Another lesson in close elections
Virginia has been the scene of excruciatingly close races in the past few years.
In 2010 in the 11th District, Democrat Gerry Connolly beat Republican Keith Fimian by 981 votes out of 227,000 cast (0.43%).
In 2013 in the attorney general race, Democrat Mark Herring beat Republican Mark Obenshain by 907 votes out of 2.2 million cast (0.04%). This happened alongside the gubernatorial race where Democrat Terry McAuliffe beat Republican Ken Cuccinelli by 2.52%.
In 2014 in the 6th Senate District, Democrat Lynwood Lewis beat Republican Wayne Coleman by 9 votes out of 20,000 cast (0.04%).
In 2014 in the U.S. Senate race, Democrat Mark Warner beat Republican Ed Gillespie by 18,000 votes out of 2.2 million cast (0.81%).
And today in the 34th House District, Democrat Kathleen Murphy beat Republican Craig Parisot by 324 votes out of 12,000 cast (2.60%).

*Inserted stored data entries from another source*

Computed values

| formula | symmetry | case | functional | remark | result | observed |
|---|---|---|---|---|---|---|
| tetragonal HfTiNbGe | P4mm | - | DFT-HSE06 | - | C13 97.93 GPa; C33 218.4 GPa; C44 73.74 GPa; ν_VRH 0.341; aggregate compressional wave velocity VP 4.736 km/s; polycrystalline shear wave velocity 2.325 km/s | - |
| trigonal MgHgBeS₃ | P3m1 | - | DFT-PBEsol | - | C13 47.78 GPa; C33 132.2 GPa; C44 18.19 GPa; ν_VRH 0.361; aggregate compressional wave velocity VP 4.548 km/s; polycrystalline shear wave velocity 2.121 km/s | - |
| rhombohedral Mg₃Al₂S₆ | R3 | - | DFT-r2SCAN | - | C13 28.93 GPa; C33 84.77 GPa; C44 19.64 GPa; ν_VRH 0.294; aggregate compressional wave velocity VP 5.837 km/s; polycrystalline shear wave velocity 3.152 km/s | - |
| tetragonal Nb₂MoCu | P4/mmm | - | DFT-PBEsol | - | C13 145.6 GPa; C33 279.6 GPa; C44 64.29 GPa; ν_VRH 0.342; aggregate compressional wave velocity VP 5.673 km/s; polycrystalline shear wave velocity 2.781 km/s | - |
| tetragonal CrPt₄AuP | P4/mmm | on the lattice of CrPt4CoP | DFT-r2SCAN | - | C13 219.4 GPa; C33 394.1 GPa; C44 64.48 GPa; maximum local spin moment 3.592 μB; ν_VRH 0.382; aggregate compressional wave velocity VP 4.677 km/s | - |
| tetragonal Ta₂W₂Co | I4/mmm | - | DFT-HSE06 | not the ground state | C13 167.8 GPa; C33 379.3 GPa; C44 118.4 GPa; maximum local spin moment 1.932 μB; ν_VRH 0.295; aggregate compressional wave velocity VP 4.969 km/s | - |
| tetragonal Ba₅Bi₂OSe | P4/mmm | on the lattice of Ba5Bi2OTe | DFT-r2SCAN | - | C13 15.99 GPa; C33 52.92 GPa; C44 17.99 GPa; ν_VRH 0.230; aggregate compressional wave velocity VP 3.168 km/s; polycrystalline shear wave velocity 1.876 km/s | - |
| rhombohedral RaSrSTe | R3m | on the lattice of BaSrSTe | DFT-PBEsol | - | C13 37.76 GPa; C33 68.77 GPa; C44 37.47 GPa; ν_VRH 0.284; aggregate compressional wave velocity VP 3.668 km/s; polycrystalline shear wave velocity 2.014 km/s | - |
| tetragonal Fe₂CoPdNi₄ | P4/mmm | - | DFT (LDA) | - | C13 196.6 GPa; C33 340.7 GPa; C44 152.9 GPa; maximum local spin moment 2.906 μB; MAE (positive for easy axis) 0.011 meV atom⁻¹; K_MCA (> 0 for an easy axis) 0.156 MJ/m³ | - |
| hexagonal LaPt | P6₃/mmc | - | HISS | - | C13 59.73 GPa; C33 133.4 GPa; C44 22.06 GPa; ν_VRH 0.382; aggregate compressional wave velocity VP 3.367 km/s; polycrystalline shear wave velocity 1.471 km/s | - |
| tetragonal NaMnAs | P4/nmm | at 4.5 GPa | DFT-PBEsol | - | C13 49.35 GPa; C33 107.2 GPa; C44 31.13 GPa; maximum local spin moment 1.623 μB; ν_VRH 0.302; aggregate compressional wave velocity VP 4.890 km/s | NaMnAs (tetragonal Cu2Sb-type, P4/nmm) at ambient pressure: ordered moment = 4 μB (powder, for Mn, neutron diffraction) |
| TlCdSbBr6 | P312 | - | DFT-r2SCAN | - | C13 12.56 GPa; C33 15.11 GPa; C44 6.83 GPa; ν_VRH 0.350; aggregate compressional wave velocity VP 2.248 km/s; polycrystalline shear wave velocity 1.080 km/s | - |
| tetragonal Mo₂NiCo | P4/mmm | on the lattice of Mo2RhCo | DFT-PBEsol | - | C13 140.4 GPa; C33 293.1 GPa; C44 137.4 GPa; maximum local spin moment 0.517 μB; ν_VRH 0.290 | - |
| tetragonal Hf₂AuAl | I4/mmm | - | DFT-r2SCAN | - | C13 115.7 GPa; C33 213.1 GPa; C44 89.36 GPa; ν_VRH 0.355; aggregate compressional wave velocity VP 3.868 km/s; polycrystalline shear wave velocity 1.831 km/s | - |
| rhombohedral Mg₂Co₃Ga | R-3m | - | DFT-PBEsol | - | C13 69.85 GPa; C33 212.6 GPa; C44 61.59 GPa; maximum local spin moment 1.278 μB; ν_VRH 0.284; aggregate compressional wave velocity VP 5.864 km/s | - |
| BaAl2Hf2O8 | P-3 | on the lattice of BaAl2Ti2O8 | DFT-r2SCAN | - | C13 88.57 GPa; C33 130.9 GPa; C44 15.33 GPa; ν_VRH 0.414; aggregate compressional wave velocity VP 5.010 km/s; polycrystalline shear wave velocity 1.915 km/s | - |
| VCuIn2 | P4/mmm | - | DFT-PBEsol | - | C13 97.49 GPa; C33 162.5 GPa; C44 69.83 GPa; ν_VRH 0.293; aggregate compressional wave velocity VP 4.751 km/s; polycrystalline shear wave velocity 2.569 km/s | - |
| WMoPt2 | P4/mmm | - | DFT-PBEsol | - | C13 216.6 GPa; C33 507.3 GPa; C44 205.4 GPa; ν_VRH 0.280; aggregate compressional wave velocity VP 5.347 km/s; polycrystalline shear wave velocity 2.956 km/s | - |
| kotulskite (PdTe) | P63/mmc | - | BEEF-vdW | - | C13 63.09 GPa; C33 126.6 GPa; C44 16.77 GPa; ν_VRH 0.404; aggregate compressional wave velocity VP 3.588 km/s; polycrystalline shear wave velocity 1.440 km/s | - |
| tetragonal Lu₂Mn₂O₃Se₂ | I4/mmm | - | DFT-PBEsol | not the ground state | C13 49.37 GPa; C33 105.0 GPa; C44 19.91 GPa; maximum local spin moment 2.970 μB; ν_VRH 0.317; aggregate compressional wave velocity VP 4.146 km/s | - |
| hexagonal BaCaPH | P6₃mc | - | DFT-PBEsol | - | C13 28.22 GPa; C33 37.44 GPa; C44 23.94 GPa; ν_VRH 0.292; aggregate compressional wave velocity VP 4.215 km/s; polycrystalline shear wave velocity 2.283 km/s | - |
| rhombohedral YGaCO | R-3m | - | DFT-r2SCAN | - | C13 96.02 GPa; C33 259.9 GPa; C44 93.56 GPa; ν_VRH 0.235; aggregate compressional wave velocity VP 7.187 km/s; polycrystalline shear wave velocity 4.228 km/s | - |
| YFeB | P4/nmm | - | DFT-PBEsol | - | C13 50.04 GPa; C33 97.83 GPa; C44 44.51 GPa; maximum local spin moment 0.755 μB; MAE (positive for easy axis) 0.033 meV atom⁻¹; K_MCA (> 0 for an easy axis) 0.337 MJ/m³ | - |
| hexagonal SbSeI | P6₃mc | - | rev-vdW-DF2 | - | C13 11.18 GPa; C33 28.03 GPa; C44 9.12 GPa; ν_VRH 0.274 | - |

Formula; Space group; Case; Theory; Remark; Result
an O vacancy with added 2 H near the interface of amorphous Al2O3 on amorphous InGaZnO4; -; 2.0 Å into the amorphous Al2O3 from interface 1; HISS; "one site in one model; the passivant doesn't stay bonded at the defect; includes a wider rearrangement of the stack; an unsure charge correction; its depth differs with its charge; the same calculation in HSE06 missed its lab check"; transition level above valence band of amorphous InGaZnO4 (+4/+2) 3.31 eV
electron-impact cracking of Rh(CO)2 gas to Rh(CO)⁺ + CO + 2e⁻; -; -; PBE0-D3(BJ)//ωB97X-D3(BJ); not checked against measurements; thermochemical threshold energy at 0 K 9.45 eV
Mo native oxide, modeled as a-MoO3 with 4.1 OH/nm²; -; "reaction AcOH → OAc* + H* (by O-H scission; AcOH = acetic acid), surface cell area 1.46 nm²"; r2SCAN+rVV10; "this method missed its lab check on barriers; a lower path may exist; one patch of a glass that a learned potential made"; "activation barrier (from the adsorbed state) 0.68 eV; transition-state energy (relative to the separated reactants) -0.49 eV"
Ta adatom on a free-standing 1H-MoTe2 monolayer containing a single top-layer Te vacancy; -; adsorbed from below; r2SCAN+rVV10; this method missed its lab check; height above the sheet's mid-plane -1.22 Å
aqueous [Ge(C3H2O4)2(H2O)2]; -; "octahedral, singlet, ligand bound by 4 carboxyl O; ligand, in any protonation state: malonate"; B3LYP-D4/C-PCM with 12 explicit outer waters; -; "mean bond length from Ge to the ligand's carboxyl O 1.887 Å; mean bond length from Ge to water 1.913 Å; number of hydrogen bonds donated to the outer waters 4; number of hydrogen bonds accepted from the outer waters 6"
NiSi; Pnma, orthorhombic; point defect Mg_Ni; r²SCAN; not checked against measurements; "formation energy relative to that of Mg's most stable site (extreme Ni-rich limit, where a native defect costs no energy) 3.58 eV; formation energy relative to that of Mg's most stable site (extreme Si-rich limit, where a native defect costs no energy) 0.00 eV; formation energy relative to that of Mg's most stable site (chemical potentials midway between their two extremes) 1.48 eV"
gas-phase reaction Ru(C2Me2)(CO)4 → Ru(C2Me2)(CO)3 + CO; -; C2Me2: 2-butyne; PBE0-D3(BJ); this method missed its lab check; "bond dissociation enthalpy at 298 K 92.1 kJ/mol; reaction entropy at 298 K and 1 bar 160 J/(mol K)"
gaseous CHClI2; -; name: chlorodiiodomethane; ωB97X-D3(BJ); -; "zero-point energy 0.502 eV; lowest harmonic wavenumber 119 cm-1; highest harmonic wavenumber 3213 cm-1"
gaseous Te(iPr)⁻; -; singlet, anion of: isopropyltellurium; ωB97X-D3(BJ); -; zero-point energy 2.535 eV
one Sb atom on suspended single-layer 1H-MoSe2 containing one Mo vacancy; -; at the site where it adsorbs; r2SCAN+rVV10; -; "Bader charge of Sb 0.86 e; Hirshfeld moment of Sb 0.06 μB; net spin moment 3 μB; shortest Sb-Se distance 2.55 Å"
clean NiAl(110); -; "surface Al atom (bonded to 6 Ni and 4 Al, and to N of the adsorbate; 0.1 Å above the adsorbate-free surface's top heavy atom; one of 2 alike) beside intact adsorbed NH, surface coverage 1.08 nm⁻²"; RPBE ΔSCF on r2SCAN+rVV10 geometries; "its lab check passed, but had no case like this; its calibration, in a metal, may not carry over"; core-level Al 2p3/2 binding energy (from the Fermi level, calibrated to one measured line) 72.63 eV
amorphous SiO2 with 4.1 OH groups/nm²; -; In atom (bonded to 3 O of the surface) of the adsorbed product of the step O-H* + (O)2InMe* → (O)3In* + CH4 (earlier: InMe3 binds at O-H and loses Me as CH4, then the grafted group loses Me as CH4 to another O-H), surface coverage 0.69 nm⁻²; r2SCAN ΔSCF on r2SCAN+rVV10 geometries; "not checked against measurements; one small patch, and a learned potential made the glass; the surface is metastable, as it has a lower form; the product may have lower forms"; "core-level In 3d5/2 binding-energy shift (relative to In bonded to 3 C in gaseous InMe3) 1.80 eV; initial-state part of the In 3d5/2 shift (relative to In bonded to 3 C in gaseous InMe3) 2.21 eV; final-state (screening) part of the In 3d5/2 shift (relative to In bonded to 3 C in gaseous InMe3) -0.41 eV"
AlN(10-10), with one NH2 on each top Al and one H on each top N; -; "gain peak (mostly the C-H stretch of CH2 bonded to C and N; the lower in wavenumber of 2 such) in the infrared difference spectrum (after less before, reacting groups only, field normal to the surface, 20 cm-1 line width) of the step N-H* + Hf(NEtMe)4 → N-Hf(NEtMe)3* + HNEtMe, 0.9 nm² cell"; r2SCAN+rVV10; "noisy force constants; the product may have lower forms"; harmonic wavenumber 2907 cm-1
Al(CH3)3(ads) + Ti(CH3)Cl3(ads) → Al(CH3)3Cl(ads) + Ti(CH3)Cl2(ads) on Al-terminated γ-TiAl(110); -; -; rev-vdW-DF2; "this method missed its lab check; close to its periodic image, so may depend on the cell's size; only an estimate, as no saddle converged; further bonds break past the saddle"; activation barrier from the separately adsorbed reactants 1.26 eV
substrate-free Hf0.5Zr0.5O2 film with a thickness of 8 cation layers, cut parallel to the (011) plane of the polar Pca21 crystal; -; polar axis: c, cation order: alternating Hf/Zr planes, cell: 1×2 (75 Å²), positive face: 1 F⁻ added per cell, negative face: 1 O replaced with F per cell; one-shot HSE06 on r2SCAN+rVV10 orbitals and geometries; "not checked against measurements; includes the effect of the field from its faces' net charge; rough, as the bare film leaves this phase"; energy change from the bare film (per pair of charges put on the faces, taking up HF and giving off H2O, negative if favorable) -0.866 eV
amorphous Ga-Zn-O with Ga:Zn = 1:5; -; "Zn atom (bonded to 4 O; 2.30 Å from the defect) at interstitial H (charge +1; as a hydroxyl; nearest metals Zn at 2.3 Å, Zn at 2.4 Å, Zn at 2.5 Å, Zn at 2.7 Å and Zn at 3.0 Å)"; r²SCAN; "such values missed their lab check; a learned potential made the glass"; "quadrupole coupling C_Q of ⁶⁷Zn -27.7 MHz; field-gradient asymmetry η 0.76"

Notice a pattern? The Democrats won all these elections. Republicans have to step up and turn out to vote to start coming out on the right side of these close elections. Virginia is the definition of a swing state. In the case of the 2013 attorney general race, the election could have been swung by just one more Republican vote in each precinct. In the case of the 2014 state Senate race, the election could have been swung by one family turning out to vote Republican. In the case of today’s race, the election could have been swung by 325 Republicans stopping by their polling place and taking five minutes to vote.
It’s actually true: every vote counts.